## TASK BRIEF
Read the records and gather each line that includes "yttrium".

## STUDY MATERIAL
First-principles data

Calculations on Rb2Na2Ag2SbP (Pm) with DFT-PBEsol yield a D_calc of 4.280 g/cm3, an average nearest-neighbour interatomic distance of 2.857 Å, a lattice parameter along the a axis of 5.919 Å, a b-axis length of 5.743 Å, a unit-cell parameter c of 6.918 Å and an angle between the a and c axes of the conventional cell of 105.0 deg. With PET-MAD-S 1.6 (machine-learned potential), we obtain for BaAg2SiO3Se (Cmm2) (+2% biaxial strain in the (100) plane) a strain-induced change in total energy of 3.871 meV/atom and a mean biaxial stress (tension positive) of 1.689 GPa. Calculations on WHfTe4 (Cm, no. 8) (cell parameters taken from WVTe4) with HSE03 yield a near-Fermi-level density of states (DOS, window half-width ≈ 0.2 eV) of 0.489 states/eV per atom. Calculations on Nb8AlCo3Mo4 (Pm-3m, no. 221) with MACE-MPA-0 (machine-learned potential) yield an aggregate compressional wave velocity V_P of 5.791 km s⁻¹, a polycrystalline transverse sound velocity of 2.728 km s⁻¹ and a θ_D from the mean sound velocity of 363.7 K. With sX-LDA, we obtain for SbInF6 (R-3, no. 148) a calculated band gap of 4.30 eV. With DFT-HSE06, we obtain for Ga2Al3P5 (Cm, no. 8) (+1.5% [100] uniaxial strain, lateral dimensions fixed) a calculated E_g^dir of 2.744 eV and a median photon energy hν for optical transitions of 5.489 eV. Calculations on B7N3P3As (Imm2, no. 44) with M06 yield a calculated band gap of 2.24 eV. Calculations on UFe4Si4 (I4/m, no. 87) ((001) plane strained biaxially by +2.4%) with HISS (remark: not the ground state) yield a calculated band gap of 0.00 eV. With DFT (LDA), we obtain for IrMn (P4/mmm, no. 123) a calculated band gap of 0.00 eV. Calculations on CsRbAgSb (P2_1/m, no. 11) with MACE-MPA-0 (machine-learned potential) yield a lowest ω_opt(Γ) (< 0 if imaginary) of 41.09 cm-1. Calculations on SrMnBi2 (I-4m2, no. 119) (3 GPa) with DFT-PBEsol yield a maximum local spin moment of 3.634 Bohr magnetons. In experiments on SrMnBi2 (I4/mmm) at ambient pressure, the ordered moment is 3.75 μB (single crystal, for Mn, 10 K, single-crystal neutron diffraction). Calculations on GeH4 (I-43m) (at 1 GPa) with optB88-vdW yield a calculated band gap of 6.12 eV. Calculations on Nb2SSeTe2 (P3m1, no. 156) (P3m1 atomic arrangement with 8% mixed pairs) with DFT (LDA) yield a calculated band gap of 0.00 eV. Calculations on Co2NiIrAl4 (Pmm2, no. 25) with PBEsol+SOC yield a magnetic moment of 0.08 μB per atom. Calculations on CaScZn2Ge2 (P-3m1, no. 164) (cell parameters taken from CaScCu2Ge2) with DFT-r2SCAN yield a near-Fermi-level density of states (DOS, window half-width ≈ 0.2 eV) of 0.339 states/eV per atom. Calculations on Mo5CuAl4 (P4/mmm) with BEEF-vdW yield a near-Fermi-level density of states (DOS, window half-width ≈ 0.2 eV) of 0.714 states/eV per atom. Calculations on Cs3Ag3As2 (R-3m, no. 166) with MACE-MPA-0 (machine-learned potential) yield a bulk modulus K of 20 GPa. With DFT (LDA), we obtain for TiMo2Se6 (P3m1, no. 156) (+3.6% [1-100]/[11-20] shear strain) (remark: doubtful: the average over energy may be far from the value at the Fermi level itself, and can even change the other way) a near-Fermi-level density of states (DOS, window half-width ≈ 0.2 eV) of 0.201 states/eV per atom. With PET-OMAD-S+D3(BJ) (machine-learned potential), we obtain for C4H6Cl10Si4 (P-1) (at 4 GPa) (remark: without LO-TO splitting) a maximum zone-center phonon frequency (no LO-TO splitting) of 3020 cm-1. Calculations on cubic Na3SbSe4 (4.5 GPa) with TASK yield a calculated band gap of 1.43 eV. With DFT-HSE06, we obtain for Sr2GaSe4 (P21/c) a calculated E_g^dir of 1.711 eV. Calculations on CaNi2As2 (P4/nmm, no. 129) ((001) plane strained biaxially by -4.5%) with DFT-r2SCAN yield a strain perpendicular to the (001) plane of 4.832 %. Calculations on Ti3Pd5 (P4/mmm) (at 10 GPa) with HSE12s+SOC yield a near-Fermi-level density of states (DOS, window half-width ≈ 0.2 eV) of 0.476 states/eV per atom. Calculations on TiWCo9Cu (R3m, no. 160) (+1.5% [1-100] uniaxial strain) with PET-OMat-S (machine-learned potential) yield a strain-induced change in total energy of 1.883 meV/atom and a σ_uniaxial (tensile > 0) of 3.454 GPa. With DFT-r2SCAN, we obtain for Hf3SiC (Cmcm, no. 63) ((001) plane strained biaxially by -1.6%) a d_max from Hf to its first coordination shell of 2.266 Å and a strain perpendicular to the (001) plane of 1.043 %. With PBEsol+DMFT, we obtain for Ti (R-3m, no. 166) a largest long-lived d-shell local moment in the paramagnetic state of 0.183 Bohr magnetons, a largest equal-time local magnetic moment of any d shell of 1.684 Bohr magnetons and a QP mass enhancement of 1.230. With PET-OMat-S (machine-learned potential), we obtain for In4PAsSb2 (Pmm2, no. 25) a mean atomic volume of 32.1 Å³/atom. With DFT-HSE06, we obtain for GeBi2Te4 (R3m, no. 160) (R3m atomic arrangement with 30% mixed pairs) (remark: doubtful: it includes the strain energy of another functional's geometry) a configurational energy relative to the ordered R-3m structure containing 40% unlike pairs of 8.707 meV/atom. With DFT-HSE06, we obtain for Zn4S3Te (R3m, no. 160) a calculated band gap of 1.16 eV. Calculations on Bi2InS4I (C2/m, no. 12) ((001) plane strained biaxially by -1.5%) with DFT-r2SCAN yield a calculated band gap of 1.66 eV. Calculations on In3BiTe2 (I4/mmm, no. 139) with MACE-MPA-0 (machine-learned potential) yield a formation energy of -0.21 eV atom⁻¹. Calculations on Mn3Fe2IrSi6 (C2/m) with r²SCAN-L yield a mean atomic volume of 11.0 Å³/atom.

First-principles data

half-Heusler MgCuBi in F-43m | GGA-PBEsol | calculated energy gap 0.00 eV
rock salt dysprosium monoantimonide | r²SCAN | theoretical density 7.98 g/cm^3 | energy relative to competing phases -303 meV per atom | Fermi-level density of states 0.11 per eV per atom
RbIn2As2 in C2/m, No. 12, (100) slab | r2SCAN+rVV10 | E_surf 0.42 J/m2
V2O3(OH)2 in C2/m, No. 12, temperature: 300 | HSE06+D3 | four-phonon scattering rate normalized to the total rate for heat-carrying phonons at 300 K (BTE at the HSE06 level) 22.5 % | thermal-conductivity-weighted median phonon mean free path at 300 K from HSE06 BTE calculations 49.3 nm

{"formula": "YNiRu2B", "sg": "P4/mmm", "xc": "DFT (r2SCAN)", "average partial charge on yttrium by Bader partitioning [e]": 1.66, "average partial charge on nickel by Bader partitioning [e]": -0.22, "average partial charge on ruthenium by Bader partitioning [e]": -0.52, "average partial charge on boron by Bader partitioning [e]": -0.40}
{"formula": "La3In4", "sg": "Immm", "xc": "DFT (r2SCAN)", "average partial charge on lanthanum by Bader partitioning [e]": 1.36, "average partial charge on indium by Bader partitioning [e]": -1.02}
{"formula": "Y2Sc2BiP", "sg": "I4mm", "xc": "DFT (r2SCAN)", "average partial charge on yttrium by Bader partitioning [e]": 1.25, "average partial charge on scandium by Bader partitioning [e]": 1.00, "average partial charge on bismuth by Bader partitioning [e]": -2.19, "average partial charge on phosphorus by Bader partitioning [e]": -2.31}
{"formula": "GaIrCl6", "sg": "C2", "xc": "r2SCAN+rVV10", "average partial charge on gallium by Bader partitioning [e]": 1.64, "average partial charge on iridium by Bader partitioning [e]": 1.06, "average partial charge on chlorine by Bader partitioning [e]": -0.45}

## TASK ANSWER
{"formula": "YNiRu2B", "sg": "P4/mmm", "xc": "DFT (r2SCAN)", "average partial charge on yttrium by Bader partitioning [e]": 1.66, "average partial charge on nickel by Bader partitioning [e]": -0.22, "average partial charge on ruthenium by Bader partitioning [e]": -0.52, "average partial charge on boron by Bader partitioning [e]": -0.40}
{"formula": "Y2Sc2BiP", "sg": "I4mm", "xc": "DFT (r2SCAN)", "average partial charge on yttrium by Bader partitioning [e]": 1.25, "average partial charge on scandium by Bader partitioning [e]": 1.00, "average partial charge on bismuth by Bader partitioning [e]": -2.19, "average partial charge on phosphorus by Bader partitioning [e]": -2.31}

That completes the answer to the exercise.